Peanut farmers expect bumper harvest
17 March 2021 | Agriculture
The country’s 15 groundnut producers have planted a total of 1 000 hectares of peanuts since November last year.
Dawie Kok of the Groundnut Association of Namibia says these fields have received good rains so far.
“With more rain likely to fall in March and April, we expect an above-average harvest this year.”
He says if producers harvest one tonne per thousand hectares it is regarded as fairly good or moderate.
“One-and-a-half tonnes is good and with favourable conditions even two tonnes of peanuts can be obtained from a thousand hectares,” Kok explains.
He says at this stage the crops are still free from pests, and although some crops showed signs of leaf spot after the rain, matters are still under control.

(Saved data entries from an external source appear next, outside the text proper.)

Calculated properties

According to r2SCAN meta-GGA, orthorhombic Ca$_2$ZrO$_4$ (Pbam, No. 55) has a lowest energy change on exchanging the positions of two dissimilar atoms of 1.19 eV.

First-principles data

crystal	symmetry	theory	calculated Eg [eV]	experimental value
Ti2NbFe2NiAs3	I-4m2	HSE	1.3	-
Tl2AgGa3Al4S12	P21, monoclinic	HSE	3.6	-
O3-NaScO2	R-3m, rhombohedral	DD-r²SCANH	7.3	-
Sr3SnSe2S2	Cm	G0W0 with spin-orbit coupling	1.4	-
BeIrSbS2	Pca21, orthorhombic	r²SCAN+rVV10	1.7	-
scandium tantalum oxide ScTaO4	I-4m2, tetragonal	DD-RSH-CAM with spin-orbit coupling	5.5	-
cadmium zinc telluride Cd7ZnTe8	F-43m, cubic	HSE	1.6	-
mercury beryllium telluride HgBeTe2	I-42d, tetragonal	HSE	1.8	-
Tl2Ca2Pb2Mg3Ge4S16	I-42d	HSE	3.2	-
lead magnesium selenide Pb4MgSe5	I4/m, tetragonal	HSE	1.3	-
magnesium bismuth antimonide Mg3BiSb5	I212121, orthorhombic	HSE	1.2	-
potassium iron oxide KFeO2	Pna21, orthorhombic	r²SCAN+U	3.6	-
zinc scandium oxide ZnSc2O4	Fd-3m, cubic	HSE	4.9	-
AgCuZnSiTe4	I-4	HSE	1.6	-
lithium indium phosphide Li3InP2	P42/nmc, tetragonal	HSE	1.8	Li3InP2 (I41/acd): band gap 1.99 eV (powder, UV-Vis reflectance)
GaAl4As5	R3m	HSE	1.9	-
CsTe2O6	R-3m	HSE	1.6	band gap 1.36 eV (powder, diffuse reflectance)
BaCaSn2Te2O12	P312, trigonal	HSE	4.6	-
cesium thallium gallium telluride Cs2TlGaTe4	C2/c, monoclinic	HSE	1.4	-
Li4Mg4Pt2Au2In3Al	Cmm2, orthorhombic	r²SCAN	0.0	-
Lu2Ge2O7	C2/m	HSE	5.8	-
WSiP3	P3m1, trigonal	HSE	0.7	-
Ca2CuZn2AsP2	P63mc	HSE	0.9	-
ScHf4Ir3Pt2Sn2Bi2Te	Imm2, orthorhombic	HSE	0.7	-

{"formula": "perovskite (SrTiO₃)_8 containing 4 substitutional Ba at Sr positions", "case": "one quasi-random cell, (111) film at +2% biaxial strain, space group Cc, pseudocubic axes a ≤ b ≤ c", "xc": "PBEsol", "remark": "not checked against measurements; for one orientation of the dopants", "lattice constant a [Å]": 3.979, "lattice constant b [Å]": 3.985, "lattice constant c [Å]": 3.985, "volume per formula unit [Å³]": 63.17, "mean bond angle at the anions that join octahedra [degrees]": 171.4, "largest deviation of a cell angle from 90° [degrees]": 1.1}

1. VMo3S7Se [Cm], -3% uniaxial strain along [001], other dimensions held: r2SCAN+D3(BJ) calculated band gap 0.00 eV
2. C₄H₅N₃O₂ [P1], 6 GPa: r2SCAN+D3(BJ)-ATM (remark: doubtful) electron effective mass 2.17 m_e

Computed values

1. CoPt₃Ge₄ (Pm, No. 6), +1.6% biaxial strain in the (010) plane: GGA-PBE volume 16.1 Å³ per atom
2. Ge₇C (P3m1, No. 156): GGA-PBEsol volume 20.1 Å³ per atom
3. GeSi₂O₆ (C222, No. 21), -1% uniaxial strain along [100]: r²SCAN volume 14.4 Å³ per atom
4. YScGa₂O₆ (P2₁/c, No. 14), -2% biaxial strain in the (001) plane: GGA-PBEsol volume 11.5 Å³ per atom
5. TaNb₃N₄ (Pmm2, No. 25), -3% uniaxial strain along [010]: GGA-PBE volume 10.7 Å³ per atom
6. rhodochrosite (manganese carbonate), -1% biaxial strain in the (0001) plane: GGA-PBE volume 10.4 Å³ per atom [lab value: unstrained MnCO3 (R-3c): volume = 10.29 Å³/atom (295 K, diffraction)]
7. YLuTa2O8 (P2): MACE-MPA-0 (machine-learned potential) volume 12.6 Å³ per atom
8. Hf₃ZrO₈ (Amm2, No. 38), +1.5% biaxial strain in the (001) plane: GGA-PBE volume 11.6 Å³ per atom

The beans remain in the soil for 140 to 150 days and this year will be harvested from mid-April to early May.
“First the peanut roots are cut and then the beans are placed in windrows. After two days the harvester puts the pods in bags and then they are left for five days so that the beans can become even drier.”
The beans are stored and later exported to a factory in Schweizer-Reineke in South Africa.
Some of the beans remain in the country, but most are exported, he says.
“Peanuts are a good crop that can alternate with maize or other crops. It grows very well with maize fertiliser, so the previous year's maize fertiliser can be utilised for the new year's peanut harvest.”